On the site you mentioned yourself, [a]http://en.wikipedia.org/wiki/Selection_algorithm[/a], there's a section with "Median of Medians" in the title. That's the algorithm I was talking about.

As for the algorithm you posted, I think you're a little confused about the problem you're trying to solve. Consider these two different problems:
(1) Select the k-th smallest element
(2) Select the k smallest elements
Notice the plural in problem (2)?

Your algorithm solves problem (1). SaltyGoodness correctly points out that the runtime of your algorithm depends significantly on the ordering of the input array. Think about this: What will happen when A[PivotIndex] is the largest element? What will happen if after the first select_partition A[PivotIndex] is again the largest element among the remaining elements? You'll soon realize that your algorithm is very inefficient in the worst case (Omega(n^2), like quicksort).

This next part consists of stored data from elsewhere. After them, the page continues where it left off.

{"formula": "OH-terminated amorphous SiO₂ (4.1 OH nm⁻²)", "case": "AsH3 adsorbed, 1.45 nm² cell", "xc": "r²SCAN+rVV10", "remark": "one patch of a glass that a learned potential made; the slab has a lower form", "shortest distance from the molecule's As to the surface's H [Å]": 2.42, "q_Bader of the adsorbed molecule [e]": 0.06}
According to PBEsol0, Al₃As₂Bi (P3m1) has a computed VBM–CBM gap of 1.00 eV.
According to DFT (r2SCAN), L10 FePt (P4/mmm) (-1% biaxial strain in the (001) plane) has a computed VBM–CBM gap of 0.00 eV.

Computed values

tetragonal N7Nb4Ta3 [I4/mmm], I4/mmm order with 19% unlike pairs / WC (remark: doubtful: it includes the strain energy of another functional's geometry) / total energy minus that of the I4/mmm configuration in which 57% of pairs are unlike: 13.87 meV atom⁻¹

DFT results

At the hybrid DFT (HSE06) level, RhAsS (P213) shows a calculated direct gap E_g^dir of 2.25 eV.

Calculated properties

crystal & space group & case & experiment & method & remark & Debye characteristic temperature from elastic data [K] \\
\hline
orthorhombic CdCl₂ & Pnnm, #58 & - & - & DFT-LDA & - & 200.6 \\
tetragonal ordered Si₀.₇₅Sn₀.₂₅ & P4̄m2, #115 & - & - & DFT (PBE) & - & 417.6 \\
NbN & Fm-3m & - & Debye temperature = 363 K (calorimetric, heat capacity) & PET-MAD-S 1.6 (machine-learned potential) & - & 456.6 \\
monoclinic ordered In₀.₈₇₅Al₀.₁₂₅As₀.₇₅Sb₀.₂₅ & Pm, #6 & - & - & PET-OMat-S (machine-learned potential) & - & 228.5 \\
tetragonal Mg₂Ni & I4/mcm, #140 & - & Mg2Ni (P6222): Debye temperature = 420 K (Ni-site Debye temperature only, from gamma-ray scattering, nuclear resonant photon scattering) & DFT-LDA & - & 400.2 \\
orthorhombic Na₂TiO₃ & Immm, #71 & - & - & DFT (PBEsol) & - & 702.5 \\
monoclinic GeSi₁₁ & Cm, #8 & - & - & Tersoff (force field) & - & 546.5 \\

But again, we weren't even talking about problem (1) yesterday. Problem (1) can be solved in linear time using the "Median of Medians" algorithm. Try groking that algorithm, as it uses a very interesting and clever technique. A simple search for "Median of Medians" on the internet will reveal more sources, though the best explanation I've seen so far is in Introduction to Algorithms by Cormen et al. Check it out in a library.

Now: The lower bound that you originally cited refers to the complexity of problem (2), and a similar technique can be used to obtain an efficient algorithm at least for k = 2.